At the time, more than 13 million Americans were unemployed. Wages had fallen by 60 percent. Industry was operating at half its pre-Depression level. With businesses and banks failing, rising unemployment, growing foreclosures of farms and homes, and deepening fears and misery, many Americans were losing faith in democracy and in the capacity of government to respond to the crisis.
In his speech, Roosevelt dared to speak boldly about the role of government in fixing the broken economy. He explained clearly and concisely who and what was at fault -- those who put profit and greed before the national interest. He criticized the business community -- especially the banking industry -- for breeding a culture of greed that led to the Depression. FDR not only blamed the "unscrupulous money changers" for their irresponsible business practices, but he also said that they "stand indicted in the court of public opinion, rejected by the hearts and minds of men." He was urging Americans to organize and to put pressure on moderates and conservatives in Congress to adopt his plan, despite the resistance of many business leaders and right-wingers, some of whom labeled FDR's plan "socialism."
In fact, FDR's plan -- to restore the banking system, put people to work, and extend people a lifeline -- was designed to save capitalism and to reform and humanize it.

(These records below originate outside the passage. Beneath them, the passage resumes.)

Simulation summary

r²SCAN run on YZnAsS (space group R-3m) finished: mean Bader basin volume (Y) = 15.1 Å³, mean Bader basin volume (Zn) = 15.2 Å³, mean Bader basin volume (As) = 29.7 Å³, mean Bader basin volume (S) = 28.0 Å³
r²SCAN+rVV10 run on rubidium manganese scandium telluride (Rb3MnSc3Te8) (space group R-3m) finished: mean Bader basin volume (Rb) = 29.7 Å³, mean Bader basin volume (Mn) = 13.6 Å³, mean Bader basin volume (Sc) = 11.7 Å³, mean Bader basin volume (Te) = 45.5 Å³
r²SCAN run on LaZnB5O10 (space group P21/c) finished: mean Bader basin volume (La) = 17.2 Å³, mean Bader basin volume (Zn) = 9.5 Å³, mean Bader basin volume (B) = 1.3 Å³, mean Bader basin volume (O) = 12.6 Å³
r²SCAN run on V-Pd-Pt compound VPd3Pt2 (space group Cmmm) finished: mean Bader basin volume (V) = 9.5 Å³, mean Bader basin volume (Pd) = 14.8 Å³, mean Bader basin volume (Pt) = 17.4 Å³
r²SCAN run on BaZnO2 (space group R-3m) finished: mean Bader basin volume (Ba) = 26.0 Å³, mean Bader basin volume (Zn) = 23.3 Å³, mean Bader basin volume (O) = 19.8 Å³
r²SCAN run on CaAgF6 (space group C2/m) finished: mean Bader basin volume (Ag) = 11.2 Å³, mean Bader basin volume (Ca) = 12.0 Å³, mean Bader basin volume (F) = 13.4 Å³
r²SCAN run on ullmannite-type PdSbS (space group P213) finished: mean Bader basin volume (Pd) = 18.0 Å³, mean Bader basin volume (Sb) = 21.8 Å³, mean Bader basin volume (S) = 21.1 Å³
r²SCAN+U run on Co2MnTi3(PO4)6 (space group P1) finished: mean Bader basin volume (Co) = 10.7 Å³, mean Bader basin volume (Mn) = 9.5 Å³, mean Bader basin volume (Ti) = 6.8 Å³, mean Bader basin volume (P) = 2.8 Å³, mean Bader basin volume (O) = 15.2 Å³
r²SCAN+rVV10 run on bismuth nickel telluride (BiNi2Te3) (space group R-3m) finished: mean Bader basin volume (Bi) = 29.3 Å³, mean Bader basin volume (Ni) = 12.7 Å³, mean Bader basin volume (Te) = 29.6 Å³
r²SCAN+rVV10 run on cesium lanthanum hafnium sulfide (Cs2La2HfS6) (space group C2/m) finished: mean Bader basin volume (Cs) = 38.0 Å³, mean Bader basin volume (La) = 21.4 Å³, mean Bader basin volume (Hf) = 12.6 Å³, mean Bader basin volume (S) = 33.7 Å³
r²SCAN run on titanium vanadium boride (Ti2V3B6) (space group Cmmm) finished: mean Bader basin volume (Ti) = 8.8 Å³, mean Bader basin volume (V) = 9.3 Å³, mean Bader basin volume (B) = 9.2 Å³
r²SCAN run on scandium zirconium titanium oxide (ScZr2TiO) (space group P4/mmm) finished: mean Bader basin volume (Sc) = 12.6 Å³, mean Bader basin volume (Zr) = 21.9 Å³, mean Bader basin volume (Ti) = 21.9 Å³, mean Bader basin volume (O) = 10.7 Å³
r²SCAN run on double perovskite Ba2MgWO6 (space group Fm-3m) finished: mean Bader basin volume (Ba) = 21.1 Å³, mean Bader basin volume (Mg) = 4.8 Å³, mean Bader basin volume (W) = 8.4 Å³, mean Bader basin volume (O) = 13.0 Å³
r²SCAN+rVV10 run on potassium nickel selenide (K2NiSe2) (space group Immm) finished: mean Bader basin volume (K) = 21.0 Å³, mean Bader basin volume (Ni) = 16.5 Å³, mean Bader basin volume (Se) = 33.4 Å³
r²SCAN run on strontium zirconium nitride (SrZrN2) (space group I-42d) finished: mean Bader basin volume (Sr) = 18.7 Å³, mean Bader basin volume (Zr) = 13.2 Å³, mean Bader basin volume (N) = 19.7 Å³
r²SCAN+rVV10 run on C10H4Cl4N2O2 (space group C2/c) finished: mean Bader basin volume (C) = 8.1 Å³, mean Bader basin volume (H) = 5.3 Å³, mean Bader basin volume (O) = 13.8 Å³, mean Bader basin volume (N) = 16.3 Å³, mean Bader basin volume (Cl) = 30.6 Å³
r²SCAN run on lanthanum gadolinium oxide (La15GdO24) (space group C2) finished: mean Bader basin volume (La) = 20.1 Å³, mean Bader basin volume (Gd) = 16.0 Å³, mean Bader basin volume (O) = 17.1 Å³
r²SCAN+rVV10 run on Rb2GeTeS2 (space group C2/m) finished: mean Bader basin volume (Rb) = 29.6 Å³, mean Bader basin volume (Ge) = 15.5 Å³, mean Bader basin volume (Te) = 51.5 Å³, mean Bader basin volume (S) = 36.6 Å³
r²SCAN run on barium rhodium germanide (Ba2Rh2Ge) (space group C2/c) finished: mean Bader basin volume (Ba) = 26.6 Å³, mean Bader basin volume (Rh) = 24.9 Å³, mean Bader basin volume (Ge) = 22.5 Å³
r²SCAN run on palladium indium antimonide (Pd5In2Sb) (space group I4/mmm) finished: mean Bader basin volume (Pd) = 17.1 Å³, mean Bader basin volume (In) = 15.8 Å³, mean Bader basin volume (Sb) = 18.9 Å³
r²SCAN+U run on cesium rubidium plutonium bromide (Cs3RbPu2Br9) (space group C2/m) finished: mean Bader basin volume (Cs) = 42.9 Å³, mean Bader basin volume (Rb) = 28.4 Å³, mean Bader basin volume (Pu) = 22.9 Å³, mean Bader basin volume (Br) = 44.0 Å³
r²SCAN run on V-Ga compound V5Ga4 (space group I4/mmm) finished: mean Bader basin volume (V) = 12.5 Å³, mean Bader basin volume (Ga) = 16.0 Å³
r²SCAN run on In-Ga compound In3Ga2 (space group C2/c) finished: mean Bader basin volume (In) = 25.4 Å³, mean Bader basin volume (Ga) = 21.4 Å³
r²SCAN+rVV10 run on lithium silver chloride (LiAg2Cl6) (space group P21/c) finished: mean Bader basin volume (Li) = 3.6 Å³, mean Bader basin volume (Ag) = 16.1 Å³, mean Bader basin volume (Cl) = 27.6 Å³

During his 1932 campaign for the White House against the incumbent, Republican Herbert Hoover, FDR offered few specifics about what he intended to do to fix the economic chaos engulfing America. He won because he wasn't Hoover. But once he took office -- indeed, in his *first hour* in office -- he became bolder, helped along by the escalating protests in the streets demanding action. The parallels to today are too obvious to warrant details.
The speech is inspiring. It shows was a *transformational leader* can do to -- to bring Americans together around a positive vision, even in the worst of times. And to use his bully pulpit to mobilize people for action. Here are some excerpts from FDR's speech (the *bold highlights* are mine), but it is worth reading (and watching) in its entirety.
Excerpts from FDR's First Inaugural Address:
This is preeminently the time to speak the truth, the whole truth, frankly and boldly. Nor need we shrink from honestly facing conditions in our country today. This great Nation will endure, as it has endured, will revive and will prosper….
In such a spirit on my part and on yours we face our common difficulties. They concern, thank God, only material things. Values have shrunk to fantastic levels; taxes have risen; our ability to pay has fallen; government of all kinds is faced by serious curtailment of income; the means of exchange are frozen in the currents of trade; the withered leaves of industrial enterprise lie on every side; farmers find no markets for their produce; and the savings of many years in thousands of families are gone. More important, a host of unemployed citizens face the grim problem of existence, and an equally great number toil with little return. Only a foolish optimist can deny the dark realities of the moment...
Primarily, this is because *the rulers of the exchange of mankind's goods have failed*, through their own stubbornness and their own incompetence, have admitted their failure, and have abdicated. Practices of the unscrupulous money changers stand indicted in the court of public opinion, rejected by the hearts and minds of men...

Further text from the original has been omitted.